# WHAT NEEDS TO BE DONE
Look below for the line containing "When GaTe (P63/mmc)". Reproduce it and every line after it exactly, and nothing more.

# Data records
- Opening Delimiter -
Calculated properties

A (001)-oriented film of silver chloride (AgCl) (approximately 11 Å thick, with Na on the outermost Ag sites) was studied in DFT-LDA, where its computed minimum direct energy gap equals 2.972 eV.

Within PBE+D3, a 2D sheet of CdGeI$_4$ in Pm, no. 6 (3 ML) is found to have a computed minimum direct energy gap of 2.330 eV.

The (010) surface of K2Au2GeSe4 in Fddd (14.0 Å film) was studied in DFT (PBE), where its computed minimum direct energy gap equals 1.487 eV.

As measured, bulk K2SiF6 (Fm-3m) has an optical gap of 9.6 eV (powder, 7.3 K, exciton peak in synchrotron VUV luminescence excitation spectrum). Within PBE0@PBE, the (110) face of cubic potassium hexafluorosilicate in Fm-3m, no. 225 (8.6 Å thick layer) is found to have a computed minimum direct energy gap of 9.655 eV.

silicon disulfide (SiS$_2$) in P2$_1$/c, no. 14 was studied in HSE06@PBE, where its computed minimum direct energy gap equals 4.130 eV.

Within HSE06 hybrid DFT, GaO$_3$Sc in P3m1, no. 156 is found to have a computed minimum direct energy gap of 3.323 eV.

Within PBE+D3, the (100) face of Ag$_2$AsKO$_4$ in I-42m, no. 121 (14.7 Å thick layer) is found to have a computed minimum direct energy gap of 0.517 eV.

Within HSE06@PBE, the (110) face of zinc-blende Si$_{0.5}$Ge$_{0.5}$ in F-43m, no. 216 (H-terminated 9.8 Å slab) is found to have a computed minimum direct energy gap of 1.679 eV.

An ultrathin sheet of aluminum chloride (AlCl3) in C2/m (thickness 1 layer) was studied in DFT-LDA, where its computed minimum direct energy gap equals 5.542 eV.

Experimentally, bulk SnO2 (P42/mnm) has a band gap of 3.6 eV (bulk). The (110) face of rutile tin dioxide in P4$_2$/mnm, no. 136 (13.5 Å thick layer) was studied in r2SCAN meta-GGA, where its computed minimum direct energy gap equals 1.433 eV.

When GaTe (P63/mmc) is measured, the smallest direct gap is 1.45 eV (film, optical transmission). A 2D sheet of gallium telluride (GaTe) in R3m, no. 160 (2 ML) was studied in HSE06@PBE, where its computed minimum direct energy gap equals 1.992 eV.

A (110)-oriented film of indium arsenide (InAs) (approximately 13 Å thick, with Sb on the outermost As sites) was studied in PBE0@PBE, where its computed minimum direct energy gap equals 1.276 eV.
- Closing Delimiter -
# YOUR RESPONSE
When GaTe (P63/mmc) is measured, the smallest direct gap is 1.45 eV (film, optical transmission). A 2D sheet of gallium telluride (GaTe) in R3m, no. 160 (2 ML) was studied in HSE06@PBE, where its computed minimum direct energy gap equals 1.992 eV.

A (110)-oriented film of indium arsenide (InAs) (approximately 13 Å thick, with Sb on the outermost As sites) was studied in PBE0@PBE, where its computed minimum direct energy gap equals 1.276 eV.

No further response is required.